Released, at last: The Human Condition

After five years of waiting, The Human Condition sees the light of day...


[South East England, United Kingdom] – On July 1, 2015, Mark Taylor releases The Human Condition, a collection of short horror stories focused on the evil festering inside humankind.

These tales don’t use magic or the paranormal to reveal their dark side to the world, they unflinchingly show people being bastards to one another. Psychological tortures abound alongside the physical, and rip away the security you feel in being around your co-worker, your neighbor, your spouse…

Read about the lengths people will go to in order to achieve their goals and desires. Normality fades away as the true depravity of the human mind comes to light, dragging with it soul chilling deeds. Our tendencies as people are toward greed and selfishness, but we put those aside to co-exist with others. Or some of us do. Want to see a real monster? Look in the mirror…
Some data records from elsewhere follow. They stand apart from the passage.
Relaxed structures: Ti2SnO6

In Ti2SnO6, a fraction x of the Ti atoms was replaced by Hf. Every composition used one cell of 9 atoms with 2 of these sites, and the atoms and the lattice relaxed.

Ti2SnO6 (P-31m), relaxed in AM05 (VASP):
{"group": "P-31m", "cell": {"a": 5.012, "c": 4.46}, "sites": [["O", "6k", 0, 0.3443, 0.235], ["Sn", "1b", 0, 0, 0.5], ["Ti", "2c", "1/3", "2/3", 0]]}

Ti2SnO6 (P-31m), relaxed in MS1 (VASP):
{"group": "P-31m", "cell": {"a": 5.039, "c": 4.471}, "sites": [["O", "6k", 0, 0.3432, 0.2355], ["Sn", "1b", 0, 0, 0.5], ["Ti", "2c", "1/3", "2/3", 0]]}

Ti2SnO6 (P-31m), relaxed in WC (SIESTA):
{"group": "P-31m", "cell": {"a": 5.043, "c": 4.45}, "sites": [["O", "6k", 0, 0.3476, 0.2352], ["Sn", "1b", 0, 0, 0.5], ["Ti", "2c", "1/3", "2/3", 0]]}

HfTiSnO6 (P312), relaxed in PBEsol (our DFT code):
{"group": "P312", "cell": {"a": 5.162, "c": 4.453}, "sites": [["Hf", "1c", "1/3", "2/3", 0], ["O", "6l", 0.3459, 0.0152, 0.2392], ["Sn", "1b", 0, 0, 0.5], ["Ti", "1e", "2/3", "1/3", 0]]}

HfTiSnO6 (P312), relaxed in AM05 (VASP):
{"group": "P312", "cell": {"a": 5.158, "c": 4.463}, "sites": [["Hf", "1c", "1/3", "2/3", 0], ["O", "6l", 0.3454, 0.0138, 0.2382], ["Sn", "1b", 0, 0, 0.5], ["Ti", "1e", "2/3", "1/3", 0]]}

HfTiSnO6 (P312), relaxed in revTPSS (VASP):
{"group": "P312", "cell": {"a": 5.196, "c": 4.479}, "sites": [["Hf", "1c", "1/3", "2/3", 0], ["O", "6l", 0.3455, 0.0131, 0.2391], ["Sn", "1b", 0, 0, 0.5], ["Ti", "1e", "2/3", "1/3", 0]]}

HfTiSnO6 (P312), relaxed in MS1 (VASP):
{"group": "P312", "cell": {"a": 5.179, "c": 4.468}, "sites": [["Hf", "1c", "1/3", "2/3", 0], ["O", "6l", 0.3441, 0.0127, 0.2385], ["Sn", "1b", 0, 0, 0.5], ["Ti", "1e", "2/3", "1/3", 0]]}

HfTiSnO6 (P312), relaxed in WC (SIESTA):
{"group": "P312", "cell": {"a": 5.193, "c": 4.452}, "sites": [["Hf", "1c", "1/3", "2/3", 0], ["O", "6l", 0.3487, 0.0144, 0.2386], ["Sn", "1b", 0, 0, 0.5], ["Ti", "1e", "2/3", "1/3", 0]]}

Hf2SnO6 (P-31m), relaxed in HSE06 (our DFT code):
{"group": "P-31m", "cell": {"a": 5.324, "c": 4.446}, "sites": [["Hf", "2c", "1/3", "2/3", 0], ["O", "6k", 0, 0.3305, 0.2423], ["Sn", "1b", 0, 0, 0.5]]}

Hf2SnO6 (P-31m), relaxed in PBEsol (our DFT code):
{"group": "P-31m", "cell": {"a": 5.32, "c": 4.448}, "sites": [["Hf", "2c", "1/3", "2/3", 0], ["O", "6k", 0, 0.3323, 0.2427], ["Sn", "1b", 0, 0, 0.5]]}

Hf2SnO6 (P-31m), relaxed in r2SCAN (our DFT code):
{"group": "P-31m", "cell": {"a": 5.323, "c": 4.453}, "sites": [["Hf", "2c", "1/3", "2/3", 0], ["O", "6k", 0, 0.3312, 0.2428], ["Sn", "1b", 0, 0, 0.5]]}

Hf2SnO6 (P-31m), relaxed in MS1 (VASP):
{"group": "P-31m", "cell": {"a": 5.317, "c": 4.461}, "sites": [["Hf", "2c", "1/3", "2/3", 0], ["O", "6k", 0, 0.3327, 0.2413], ["Sn", "1b", 0, 0, 0.5]]}

Hf2SnO6 (P-31m), relaxed in WC (SIESTA):
{"group": "P-31m", "cell": {"a": 5.345, "c": 4.441}, "sites": [["Hf", "2c", "1/3", "2/3", 0], ["O", "6k", 0, 0.3359, 0.2417], ["Sn", "1b", 0, 0, 0.5]]}

Relaxed point defects in LaInO3 (Pnma)

Each is one defect in a periodic cell, named by the atoms that it adds and removes. Nearby atoms may have rearranged, and its site needn't be the most stable one. Unless it was free, the lattice is the bulk crystal's, which may come from another functional.

One interstitial Ne atom (In16La16NeO48), relaxed in r2SCAN with the lattice free:
81
Lattice="0.0645 0 -11.5493 -5.9042 -8.2697 -5.7412 0 16.5393 0" pbc="T T T"
O -5.615 -2.031 -16.707
O -5.615 6.166 -16.707
Ne -4.87 -6.202 -16.034
In -2.978 -4.171 -14.49
La -5.59 2.067 -14.502
In -2.978 8.306 -14.49
In -2.909 -0.015 -14.371
In -2.909 4.15 -14.371
O -3.403 10.337 -13.874
O -3.195 2.067 -13.76
O -4.739 -3.687 -13.26
O -4.739 7.822 -13.26
O -4.665 -0.539 -13.226
O -4.665 4.674 -13.226
O -1.77 7.858 -12.713
O -1.77 12.817 -12.713
O -1.729 -0.524 -12.635
O -1.729 4.658 -12.635
La -3.195 -2.118 -11.638
La -3.195 6.253 -11.638
In 0.041 8.292 -11.562
In 0.041 12.382 -11.562
In -5.858 -0.007 -11.51
La -2.552 2.067 -11.465
In -5.858 4.142 -11.51
La -2.634 10.337 -11.536
O -5.591 -2.033 -10.798
O -5.591 6.168 -10.798
O -4.053 -4.611 -10.415
O -4.081 0.546 -10.376
O -4.081 3.589 -10.376
O -4.053 8.746 -10.415
O -1.061 0.476 -9.814
O -1.061 3.659 -9.814
O -1.147 8.777 -9.821
O -1.147 11.897 -9.821
O -2.622 -2.059 -9.322
O -2.622 6.194 -9.322
La -5.568 -6.202 -8.798
In -2.922 -0.036 -8.676
La -5.518 2.067 -8.738
In -2.922 4.17 -8.676
In -2.917 -4.125 -8.648
La -0.239 6.192 -8.616
In -2.917 8.26 -8.648
La -0.239 14.482 -8.616
La -0.21 2.067 -8.237
O -2.909 2.067 -7.996
O -3.171 10.337 -7.979
O -4.744 -3.603 -7.597
O -4.744 7.738 -7.597
O -4.707 -0.414 -7.508
O -4.707 4.548 -7.508
O -1.671 7.698 -6.975
O -1.671 12.976 -6.975
O -1.694 -0.401 -6.932
O -1.694 4.536 -6.932
O -0.242 10.337 -6.432
O -0.244 2.067 -5.986
In -5.865 -4.118 -5.798
La -3.234 -2.063 -5.841
La -3.234 6.198 -5.841
In -5.865 8.253 -5.798
In 0.018 4.221 -5.67
La -2.543 10.337 -5.701
In 0.018 16.453 -5.67
La -2.696 2.067 -5.553
O -3.842 -4.254 -4.948
O -3.842 8.389 -4.948
O -4.165 0.499 -4.568
O -4.165 3.636 -4.568
O -1.201 0.43 -3.958
O -1.201 3.705 -3.958
O -1.135 8.789 -4.004
O -1.135 11.886 -4.004
O -2.725 -2.069 -3.479
O -2.725 6.204 -3.479
La -0.35 6.265 -2.762
La -0.35 14.409 -2.762
O -0.296 2.067 -0.78
O -0.266 10.337 -0.683

Relaxed crystal structures

Ta2WOs (P4/mmm), relaxed in r2SCAN:
{"group": "P4/mmm", "cell": {"a": 4.529, "c": 3.183}, "sites": [["Os", "1a", 0, 0, 0], ["W", "1c", 0.5, 0.5, 0], ["Ta", "2e", 0, 0.5, 0.5]]}

Ta2WOs (P4/mmm), relaxed in r2SCAN:
{"group": "P4/mmm", "cell": {"a": 3.193, "c": 6.424}, "sites": [["Os", "1a", 0, 0, 0], ["W", "1b", 0, 0, 0.5], ["Ta", "2h", 0.5, 0.5, 0.2516]]}

Relaxed structures: ZrO2

The crystal structure of ZrO2 was changed from fluorite to rutile or anatase. The composition was held, and the atoms and the lattice relaxed within each structure's symmetry.

ZrO2 (P42/mnm), relaxed in LDA (VASP):
{"group": "P4_2/mnm", "cell": {"a": 4.82, "c": 3.228}, "sites": [["O", "4f", 0.1944, 0.8056, 0.5], ["Zr", "2a", 0, 0, 0]]}
Relaxed crystal structures

FeCoSi (Pnma), relaxed in r2SCAN:
{"group": "Pnma", "cell": {"a": 4.859, "b": 3.82, "c": 7.135}, "sites": [["Fe", "4c", 0.0305, 0.25, 0.2447], ["Co", "4c", 0.1895, 0.25, 0.5695], ["Si", "4c", 0.1999, 0.25, 0.906]]}

Nd2Fe15Co2 (R-3m), relaxed in r2SCAN:
{"group": "R-3m", "cell": {"a": 8.582, "c": 12.562}, "sites": [["Nd", "6c", 0, 0, 0.3401], ["Fe", "9d", 0.5, 0, 0.5], ["Fe", "18f", 0.2916, 0, 0], ["Fe", "18h", 0.1637, 0.8363, 0.1749], ["Co", "6c", 0, 0, 0.0925]]}
Relaxed structures: Mg2Pd3Si

One point defect at a time was put into Mg2Pd3Si: Si vacancy; Pd-on-Si antisite. The perfect cell has 24 atoms. Its lattice was held, and the atoms relaxed.

A neutral Si vacancy in Mg2Pd3Si (R-3m), 24-atom cell, relaxed in r2SCAN:
{"group": "R-3m", "cell": {"a": 10.851, "c": 11.271}, "sites": [["Mg", "6c", 0, 0, 0.3735], ["Mg", "18h", 0.0061, 0.5031, 0.6276], ["Pd", "18g", 0, 0.2521, 0.5], ["Pd", "18h", 0.0819, 0.1638, 0.1704], ["Si", "9e", 0, 0.5, 0]]}

A neutral Si vacancy in Mg2Pd3Si (R-3m), 24-atom cell, relaxed in PBEsol:
{"group": "R-3m", "cell": {"a": 10.796, "c": 11.243}, "sites": [["Mg", "6c", 0, 0, 0.3739], ["Mg", "18h", 0.0072, 0.5036, 0.6271], ["Pd", "18g", 0, 0.2521, 0.5], ["Pd", "18h", 0.0819, 0.1637, 0.1704], ["Si", "9e", 0, 0.5, 0]]}

A neutral Pd-on-Si antisite in Mg2Pd3Si (R-3m), 24-atom cell, relaxed in r2SCAN:
{"group": "R-3m", "cell": {"a": 10.851, "c": 11.271}, "sites": [["Mg", "6c", 0, 0, 0.3782], ["Mg", "18h", 0.0136, 0.5068, 0.6289], ["Pd", "3a", 0, 0, 0], ["Pd", "18g", 0, 0.2513, 0.5], ["Pd", "18h", 0.083, 0.1661, 0.1843], ["Si", "9e", 0, 0.5, 0]]}

A neutral Pd-on-Si antisite in Mg2Pd3Si (R-3m), 24-atom cell, relaxed in PBEsol:
{"group": "R-3m", "cell": {"a": 10.796, "c": 11.243}, "sites": [["Mg", "6c", 0, 0, 0.3786], ["Mg", "18h", 0.0142, 0.5071, 0.6284], ["Pd", "3a", 0, 0, 0], ["Pd", "18g", 0, 0.2512, 0.5], ["Pd", "18h", 0.0829, 0.1659, 0.184], ["Si", "9e", 0, 0.5, 0]]}

Relaxed structures: CdAl2Se4

In CdAl2Se4, every Se atom was replaced by S or Te. Each began in the structure of CdAl2Se4, and the atoms and the lattice relaxed within its symmetry.

CdAl2Se4 (Fd-3m), relaxed in SCAN (VASP):
{"group": "Fd-3m", "origin": 2, "cell": {"a": 10.843}, "sites": [["Al", "16d", 0, 0, 0.5], ["Cd", "8a", 0.125, 0.125, 0.125], ["Se", "32e", 0.0137, 0.0137, 0.7363]]}

CdAl2Te4 (Fd-3m), relaxed in SCAN (VASP):
{"group": "Fd-3m", "origin": 2, "cell": {"a": 11.775}, "sites": [["Al", "16d", 0, 0, 0.5], ["Cd", "8a", 0.125, 0.125, 0.125], ["Te", "32e", 0.0124, 0.0124, 0.7376]]}

CdAl2S4 (Fd-3m), held on the lattice of CdAl2Se4, relaxed in PBE (VASP):
{"group": "Fd-3m", "origin": 2, "cell": {"a": 10.964}, "sites": [["Al", "16d", 0, 0, 0.5], ["Cd", "8a", 0.125, 0.125, 0.125], ["S", "32e", 0.0165, 0.0165, 0.7335]]}
Relaxed surfaces of N9Ti18Sn7Al5 (Cm)

Miller indices refer to the conventional cell with roughly a = 5.3 Å, b = 9.1 Å, c = 23.5 Å, beta = 94.3°. A slab's termination, or an adsorbate's site, needn't be the most stable one. Unless it was free, the lattice is the bulk crystal's, which may come from another functional.

A (001) slab (5 Al, 9 N, 7 Sn and 18 Ti atoms), relaxed in RPBE with the first 27 atoms held:
39
Lattice="5.3345 0 0 2.6673 4.6244 0 0 0 35.5441" pbc="T T F"
N 3.557 0 10.98
N 6.217 1.54 10.98
N 3.55 3.084 10.98
Ti 1.793 0 12.128
Ti 4.435 1.556 12.123
Ti 7.102 3.069 12.123
Sn 5.329 0 14.412
Al 2.663 1.543 14.412
Al 5.33 3.082 14.412
Ti 1.793 0 16.698
Ti 4.435 1.557 16.694
Ti 7.102 3.068 16.694
N 3.552 0 17.849
N 6.219 1.536 17.849
N 3.552 3.088 17.849
Ti 5.311 0 19.001
Ti 2.669 1.557 19.006
Ti 5.336 3.068 19.006
Sn 1.774 0 21.286
Al 4.441 1.541 21.287
Al 7.108 3.083 21.287
Ti 5.311 0 23.566
Ti 2.669 1.556 23.573
Ti 5.337 3.069 23.573
N 3.549 0 24.717
N 6.22 1.539 24.715
N 3.553 3.086 24.715
Sn 1.776 0 7.311
Sn 4.443 1.541 7.302
Sn 7.111 3.083 7.302
Ti 5.332 0 9.864
Ti 2.663 1.54 9.857
Ti 5.33 3.084 9.857
Ti 1.768 0 25.848
Ti 4.443 1.538 25.854
Ti 7.11 3.087 25.854
Al 5.332 0 27.999
Sn 2.665 1.541 28.45
Sn 5.332 3.083 28.45

A (001) slab with O added as an adsorbate (5 Al, 9 N, 1 O, 7 Sn and 18 Ti atoms), relaxed in RPBE with the first 33 atoms held:
40
Lattice="5.3345 0 0 2.6673 4.6244 0 0 0 35.5441" pbc="T T F"
Sn 1.776 0 6.061
Sn 4.443 1.541 6.052
Sn 7.111 3.083 6.052
Ti 5.332 0 8.614
Ti 2.663 1.54 8.607
Ti 5.33 3.084 8.607
N 3.557 0 9.73
N 6.217 1.54 9.73
N 3.55 3.084 9.73
Ti 1.793 0 10.878
Ti 4.435 1.556 10.873
Ti 7.102 3.069 10.873
Sn 5.329 0 13.162
Al 2.663 1.543 13.162
Al 5.33 3.082 13.162
Ti 1.793 0 15.448
Ti 4.435 1.557 15.444
Ti 7.102 3.068 15.444
N 3.552 0 16.599
N 6.219 1.536 16.599
N 3.552 3.088 16.599
Ti 5.311 0 17.751
Ti 2.669 1.557 17.756
Ti 5.336 3.068 17.756
Sn 1.774 0 20.036
Al 4.441 1.541 20.037
Al 7.108 3.083 20.037
Ti 5.311 0 22.316
Ti 2.669 1.556 22.323
Ti 5.337 3.069 22.323
N 3.549 0 23.467
N 6.22 1.539 23.465
N 3.553 3.086 23.465
Ti 1.764 0 24.618
Ti 4.442 1.539 24.588
Ti 7.109 3.086 24.587
Al 7.992 4.621 26.876
Sn 2.609 1.545 27.101
Sn 5.277 3.077 27.101
O 3.979 0 28.054

A (001) slab with O added as an adsorbate (5 Al, 9 N, 1 O, 7 Sn and 18 Ti atoms), relaxed in RPBE with the first 33 atoms held:
40
Lattice="5.3345 0 0 2.6673 4.6244 0 0 0 35.5441" pbc="T T F"
Sn 1.776 0 6.061
Sn 4.443 1.541 6.052
Sn 7.111 3.083 6.052
Ti 5.332 0 8.614
Ti 2.663 1.54 8.607
Ti 5.33 3.084 8.607
N 3.557 0 9.73
N 6.217 1.54 9.73
N 3.55 3.084 9.73
Ti 1.793 0 10.878
Ti 4.435 1.556 10.873
Ti 7.102 3.069 10.873
Sn 5.329 0 13.162
Al 2.663 1.543 13.162
Al 5.33 3.082 13.162
Ti 1.793 0 15.448
Ti 4.435 1.557 15.444
Ti 7.102 3.068 15.444
N 3.552 0 16.599
N 6.219 1.536 16.599
N 3.552 3.088 16.599
Ti 5.311 0 17.751
Ti 2.669 1.557 17.756
Ti 5.336 3.068 17.756
Sn 1.774 0 20.036
Al 4.441 1.541 20.037
Al 7.108 3.083 20.037
Ti 5.311 0 22.316
Ti 2.669 1.556 22.323
Ti 5.337 3.069 22.323
N 3.549 0 23.467
N 6.22 1.539 23.465
N 3.553 3.086 23.465
Ti 1.764 0.003 24.58
Ti 4.452 1.547 24.591
Ti 1.778 3.077 24.608
Al 5.152 0.008 26.849
Sn 2.663 1.636 26.973
Sn 5.249 3.158 27.526
O 1.129 0.293 27.998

The Human Condition was published on July 1 by Gnome on Pig Publications and will soon be available on Amazon in paperback, hardcover, and Kindle editions.


If you would like more information about The Human Condition or wish to schedule an interview with Mark, please email the author at


From Write what you know:

"All that night I laid on my couch, restless, waiting for the door to crash inwards as armed police raided my apartment. It never happened. The following morning it wasn’t on the news, it wasn’t in the paper…I seemed to have gotten away with it Scot-free. Throughout that night I had engorged on the memory of the woman’s face as she died before me. I now had a real insight—unlike my peers—into the real workings of horror. I had decided that I could now write…what I know.

As I sat in front of my computer the following day, I had started to write a brief summary of the events of the night before, just to keep the memory fresh in my head. As I typed, the look in the woman’s face kept staring back at me. It felt real…just as real as writing about the smell of coffee in the morning.

But something was missing. After I had typed the summary, the memory of the woman’s face had started to fade very quickly. It was as if by my very writings, I had removed the memory and burned it onto the paper. Damn. I couldn’t write about it if I couldn’t remember it.

All that risk, the planning, all that for a summary? It wasn’t fair. In my haste—with a rashness of thought—I decided that the only thing that I could do, was to do it again."